Now that genius California lawmakers have mandated that all cars in the state must be electric by 2035, it seems like a good time to ask what, exactly, this is going to do to the state's already fragile power grid.
In what will likely come as a surprise to lawmakers who we can almost guarantee didn't think about this in advance, it turns out that electrifying all of the state's vehicles could be "an immense burden" on the state's grid, according to Bloomberg.
In fact, this past week's executive order could drive up power demands in the state by as much as 9.5% over the next 10 years and 25% by 2035. This could be a "nightmare" scenario for a state where power is often so tight that rolling blackouts are ordered to prevent the system from collapsing during heat waves.
Additionally, if everyone were to plug in their vehicles at the same time, at night, the problem could be concentrated and even worse.
Erica Bowman, director of resource and environmental planning and strategy at utility Southern California Edison said: "It could go either way. It really depends on planning."
What planning means is the idea that people would have to stagger when and how they plug in their vehicles for charging, taking into account when the state's solar energy kicks in and when wind power peaks. Ah, yes, what a wonderful quality of life California offers, where you'll soon have to ask permission to plug in your car just to get from point A to point B.
Everyone plugging their car in at 6PM after work could "lead to disaster", according to the report. It's the same time everyone also decides to turn on their air conditioning, stoves and televisions. At the same time, solar power plunges around sunset, forcing gas plants to pick up the slack. If gas plants are down or there's no imports available, you wind up with a rolling blackout scenario, like the state had last month.
Jules Kortenhorst, chief executive officer of the Rocky Mountain Institute, said cars will have to "talk to the grid" to figure out when the best time to charge is: “The car will talk to the grid. ‘It’s 6 pm. Wait 15 minutes, because I’m crunched a bit.’ You won’t spend a second thinking about it.”

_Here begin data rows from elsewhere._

Estimates for ideal, clean interfaces

Q: What does surrogate r²SCAN+rVV10 give for spinel ZnCr2O4(100) with a hexagonal Ru(10-10) overlayer (remark: this method failed a lab check: work of separation)?
A: The work of separation is 2.38 J/m².

Q: What does surrogate r²SCAN+rVV10 give for hexagonal Mo2GaC(0001) with a cubic BaMoO3(100) overlayer?
A: The work of separation is 3.25 J/m².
Estimated by a model fitted to DFT

Formula & Space group & System & Theory & Result \\
\hline
polar orthorhombic HfO2 & Pca21 & nearest-neighbor pair of a Co_i interstitial and Y at a Hf site & ML-estimated HSE06 & neutral binding energy 4.17 eV \\
wurtzite AlN & - & Sr_Al substitutional defect directly beside the As_N substitutional defect & ML-estimated HSE06 & binding energy with pair and constituents neutral 1.01 eV \\
cubic In2O3 & - & complex of beryllium on the indium site and beryllium on the indium site & ML-HSE06 & binding energy associated with Be_In(0) + Be_In(+1) → Be_In–Be_In(+1) 1.13 eV \\
monoclinic ZrO2 & - & Nb at a site normally held by Zr next to Na on the Zr sublattice & ML-predicted HSE06 & binding energy (attraction positive) for Na_Zr(-3) + Nb_Zr(-1) → Na_Zr–Nb_Zr(-4) -0.49 eV \\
Estimated by a model fitted to DFT

Formula  Space group  Case  Theory  Remark  Result
ferroelectric orthorhombic hafnium(IV) oxide  -  substitutional W on the Hf site complexed with an O interstitial (W_Hf–O_i)  estimated hybrid DFT (HSE06)  shallow levels aren't counted  charge-state transition level (-2/-3) under the CBM 1.1 eV
anatase titanium(IV) oxide  I41/amd, #141  substitutional As on the Ti site complexed with substitutional La on the Ti site (As_Ti–La_Ti)  ML-hybrid DFT (HSE06)  shallow levels aren't counted  charge-state transition level (+2/+1) under the CBM 2.78 eV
Estimated by a model fitted to DFT

[ML-estimated r2SCAN+rVV10] Pm-3m NiAl(110) on F-43m CdS(100) (remark: this method failed a lab check: work of separation): work of separation per unit area = 1.59 J m⁻²
[ML-estimated r2SCAN+rVV10] TiO2(101) [I41/amd] with an orthorhombic MoGe2(101) overlayer (remark: this method failed a lab check: work of separation): work of separation per unit area = 0.93 J m⁻²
Surrogate-model predictions

compound, functional, remark, work of separation [J/m²]
tetragonal V₅Si₃(110) deposited on trigonal SiO₂(10-11), ML-r²SCAN+rVV10, this method failed a lab check: work of separation, 3.29
tetragonal Sr₃Ti₂O₇(001) deposited on rhombohedral CuFeO₂(01-12), ML-r²SCAN+rVV10, -, 0.87
hexagonal WN(0001) deposited on orthorhombic SiSe₂(110), ML-r²SCAN+rVV10, this method failed a lab check: work of separation, 1.03
rhombohedral SmSI(0001) deposited on tetragonal Na₂HgO₂(001), ML-r²SCAN+rVV10, -, 0.23
Fd-3m LiGa(111) on P-3m1 BaMg2P2(0001), ML-r²SCAN+rVV10, this method failed a lab check: work of separation, 1.3
Fm-3m MgS(100) on P4/mmm TlAlF4(001), ML-r²SCAN+rVV10, -, 0.27
cubic LaCd(110) deposited on hexagonal AuSn(10-11), ML-r²SCAN+rVV10, -, 2.21
hexagonal TaSi₂(10-10) deposited on tetragonal CuGaS₂(110), ML-r²SCAN+rVV10, this method failed a lab check: work of separation, 1.67
tetragonal VNi₃(112) deposited on orthorhombic PtF₄(100), ML-r²SCAN+rVV10, this method failed a lab check: work of separation, 2.92
I4/mmm Ca4Sb2O(001) on P4/nmm LiOH(001), ML-r²SCAN+rVV10, -, 0.48
C15 YRh₂(110) deposited on cubic Cs₂PtCl₆(100), ML-r²SCAN+rVV10, this method failed a lab check: work of separation, 0.62
Ta(110) on Y-ended YB2(0001) (aluminium diboride structure), ML-r²SCAN+rVV10, "this method has passed no lab check, and failed one on pairs that react", 2.85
Estimated by a model fitted to DFT

compound	theory	remark	result
LaZn5(10-10) on top of Nb(110)	ML-predicted r²SCAN+rVV10	-	work of interfacial separation 3.08 J/m^2
CuAl2(101) on top of AlNbO4(001)	ML-predicted r²SCAN+rVV10	this method failed a lab check: work of separation	work of interfacial separation 0.83 J/m^2
V3Sn(100) on top of LaH2(111)	ML-predicted r²SCAN+rVV10	-	work of interfacial separation 2 J/m^2
HoTl(110) on top of RbNdSe2(10-14)	ML-predicted r²SCAN+rVV10	this method failed a lab check: work of separation	work of interfacial separation 0.88 J/m^2
AlB2-type YSi2(10-10) on top of ZrRh3(110)	ML-predicted r²SCAN+rVV10	-	work of interfacial separation 4.52 J/m^2
Li(110) on VN(110) (rock salt structure)	ML-predicted r²SCAN+rVV10	this method has passed no lab check, and failed one on pairs that react	work of separation (WoS) 2.48 J/m^2
HfN(100) on top of LaH2(110)	ML-predicted r²SCAN+rVV10	-	work of interfacial separation 1.21 J/m^2
CaSO4(001) on top of BaGeF6(11-20)	ML-predicted r²SCAN+rVV10	-	work of interfacial separation 0.44 J/m^2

Estimated by a model fitted to DFT

Calculations on a Mg-on-C substitution next to a Zr-on-C substitution (Mg_C–Zr_C) in 4H-SiC with surrogate HSE06 yield a pairing energy for EF at the VBM (energy released on pairing) of 0.43 eV. With ML-estimated HSE06, we obtain for an In-on-Hf substitution next to a Ni-on-Hf substitution (In_Hf–Ni_Hf) in monoclinic HfO2 a pairing energy for neutral pair from neutral constituents (energy released on pairing) of 0.66 eV. With ML-predicted HSE06, we obtain for a F-on-N substitution next to a La-on-Ga substitution (F_N–La_Ga) in wurtzite GaN a pairing energy for neutral pair from neutral constituents (energy released on pairing) of 1.1 eV.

Californians bought about 1.9 million cars and light duty trucks last year. The state will simply need more power if it mandates that they are all EVs going forward. It will also need to deploy charging stations much faster than it has in the past.
Pedro Pizzaro of Edison International concluded: “It’s not doable a year from now, but it is doable a decade from now. And that gives society time to deploy infrastructure for chargers and get consumers comfortable.”
And California citizens, already leaving the state in droves due to rising taxes, will be on the hook to pay for it all. But hey, back to saving the planet at all costs!